In writing, this is not so different.  Writers have the opportunity to share a story and a world with readers, but how we show the story may not seem as important.

As a writer, how do we make these decisions and evaluate our own point of view when writing?  In some genres, the point of view is somewhat established.  Mystery and suspense typically use point of view that doesn't stay in the main character's mind but can "see" other crimes and scenes to create suspense.  Romance writers may choose to focus their perspective on the main character to show the thoughts and feelings and struggles of the protagonist.

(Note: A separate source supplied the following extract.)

Within r2SCAN, RbLiS (space group P6_3/mmc) (lattice fixed to that of KLiS) is found to have a compression modulus of 43 GPa. AlB3N3P (space group Imm2) was studied in rev-vdW-DF2, where its orientationally averaged effective hole mass (harmonic average) equals 0.555 m0. tetragonal BaTiO3 (space group P4mm) (lattice fixed to that of PbTiO3) was studied in B3PW91, where its computed band gap equals 3.58 eV. When unstrained BaTiO3 (tetragonal, P4mm) is measured, the band gap is 3.2 eV (approximate). Within MACE-MPA-0 (machine-learned potential), CoPt2Ni (space group Pmmm) is found to have a compression modulus of 230 GPa. Within PBE, tetragonal PbTiO3 (space group P4mm) (remark: doubtful: it relaxed to a cell whose proportions differ from the given one's by over 8%) is found to have a volume per atom of 13.9 Å^3/atom. In the lab, it shows a volume of 12.68 Å³/atom (298 K, diffraction). Within EAM (force field), W2CoPt (space group Pmm2) (under 2 GPa pressure) is found to have a volume per atom of 15.2 Å^3/atom. InGaAlN3 (space group Cm) ((010) plane strained biaxially by -1.2%) was studied in revPBE, where its orientationally averaged effective hole mass (harmonic average) equals 0.580 m0. Within PBE, WMoIrAg (space group Pmm2) is found to have a volume per atom of 15.6 Å^3/atom. InAlPAs (space group P3m1) ((0001) plane strained biaxially by +0.5%) was studied in PBEsol, where its volume per atom equals 24.3 Å^3/atom. ThCr2Si2-type PrCo2Si2 was studied in PBE, where its volume per atom equals 15.3 Å^3/atom. CeCrAsS (space group P4/nmm) was studied in PBEsol, where its magnetization M equals 0.00 Bohr magnetons per atom. HfNbTi2O8 (space group Cmm2) (under 5 GPa pressure) was studied in PBEsol (remark: doubtful), where its mean density of states in a window of roughly ±0.4 eV centred on EF equals 0.348 states/eV per atom and its spin polarization around the Fermi energy equals 31.89 %. layered perovskite Sr2Nb2O7 (space group Cmc2_1) ((100) plane strained biaxially by -1.5%) was studied in r2SCAN, where its computed band gap equals 3.12 eV. In experiments on unstrained Sr2Nb2O7 ((110) layered perovskite, Cmc21), the band gap is 4.1 eV. Within LDA, PbSiPAs (space group R3m) (under 2 GPa pressure) is found to have a mean Fermi speed of 10.77 10⁵ m/s. Within PBEsol, AgLiCl2 (space group R-3m) is found to have an orientationally averaged effective hole mass (harmonic average) of 0.965 m0. Mg2ScTa (space group Pmm2) ((001) plane strained biaxially by +1.6%) was studied in PBE, where its mean density of states in a window of roughly ±0.2 eV centred on EF equals 0.919 states/eV per atom. VNbO4 (space group I-4m2) (alternating spin-up and spin-down (110) planes) was studied in PBEsol, where its magnetization M equals 0.00 Bohr magnetons per atom. SnSi4Ge5 (space group R3m) (+2% biaxial strain in the (11-20) plane) was studied in PBE, where its volume per atom equals 24.2 Å^3/atom. Within PBEsol, SnGeSi4 (space group Imm2) ((001) plane strained biaxially by -2.25%) (remark: doubtful: the gap is so narrow that the bands may be crossed or inverted) is found to have a computed Eg^dir of 0.280 eV. Within PBE, hcp Ir (space group P63/mmc) (-3% biaxial strain in the (0001) plane, other dimensions held) is found to have an average nearest-neighbour interatomic distance of 2.667 angstrom, a d_min(Ir–first shell) of 2.667 angstrom and a maximum distance from Ir to its first-shell neighbors of 2.708 angstrom. Within SCAN, Zr3VCN3 (space group Amm2) is found to have a magnetization M of 0.20 Bohr magnetons per atom. rutile HfO2 ((001) plane strained biaxially by -3%) was studied in PET-OMat-S (machine-learned potential) (remark: without LO-TO splitting), where its ω_max(Γ) equals 832 cm^-1. As measured, unstrained HfO2 (P21/c) has a highest zone-centre phonon of 773 cm⁻¹ (Raman scattering). Within PBE, ZrTiTe4 (space group P-3m1) is found to have a mean density of states in a window of roughly ±0.2 eV centred on EF of 0.403 states/eV per atom. Within PBE, Li16Ta2N8O (space group R-3) ((0001) biaxial strain, ε∥ = +1.5%, ε⊥ = 0) is found to have an orientationally averaged effective hole mass (harmonic average) of 2.872 m0, an energy difference ΔE with respect to the unstrained lattice of 2.256 meV per atom and a mean in-plane stress (negative in compression) of 2.799 GPa. ZrTiWSi6 (space group P2) ((001) plane strained biaxially by +1.5%) was studied in PBEsol, where its volume per atom equals 14.7 Å^3/atom. Within vdW-DF-cx, SnSTe (space group P3m1) (at 4 GPa) is found to have a volume per atom of 24.1 Å^3/atom. RuAl2 (space group I4/mmm) was studied in PBE, where its elastic constant C44 equals 162.4 GPa, its polycrystalline Poisson's ratio ν (Hill average) equals 0.207, its polycrystalline longitudinal sound velocity equals 7.312 km/s, its polycrystalline transverse sound velocity equals 4.442 km/s and its Debye temperature from elastic constants equals 605.4 K. When RuAl2 (orthorhombic TiSi2 type, Fddd) is measured, the Debye temperature is 520 K (ceramic, from elastic constants, ultrasonic pulse echo). Ga3AlSb4 (space group Amm2) (under uniaxial strain of +2% in the [010] direction) was studied in PBE, where its volume per atom equals 30.6 Å^3/atom. Sr2FeO3F (space group P4/nmm) ((001) plane strained biaxially by -0.5%) was studied in PBE, where its computed band gap equals 0.00 eV. Within PBE+D4, zinc blende AgI ((001) plane strained biaxially by -1.5%) is found to have an average electronic part of the relative permittivity of 5.111 and a n∞ (orientational average) of 2.261. In the lab, unstrained AgI (sphalerite, F-43m) shows a refractive index of 2.22 (at 589 nm). In the lab, unstrained AgI (zinc blende, F-43m) shows an electronic permittivity of 4.72. L12 Ag3Au (space group Pm-3m) was studied in EAM (force field), where its GH equals 34.29 GPa, its aggregate Young's modulus Y (VRH) equals 93.40 GPa, its elastic constant C11 equals 137.2 GPa, its elastic constant C12 equals 100.6 GPa, its elastic constant C44 equals 52.18 GPa and its polycrystalline Poisson's ratio ν (Hill average) equals 0.362. Ti (space group P6/mmm) was studied in PBE, where its Debye temperature from elastic constants equals 477.9 K. In the lab, Ti (hcp, P63/mmc) shows a Debye temperature of 420 K (determined near 4 K).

One of my favorite examples of POV is The Strange Case of Dr. Jekyll and Mr. Hyde.  This brief novel is an epistolary narrative, a collection of letters from different characters that don't have the entire story about what happened.  The final chapters put the pieces of the story together with Dr. Hyde's journal.  This narrative structure is brilliant.  Not only does this work as a detective for the reader, putting pieces together slowly, but also, this builds the suspense increasingly as the reader only gathers parts of the story as the author reveals them.  The POV and narrative structure reflect the story and make the entire novel stronger and more effective.

When it comes down to it, the point of view should be intentional.  Writers may loose the importance of POV in the glory of plot and character and setting, but the POV should reflect and empower everything that the story does.  How the story is "filmed" should be as important as any other aspect of the story.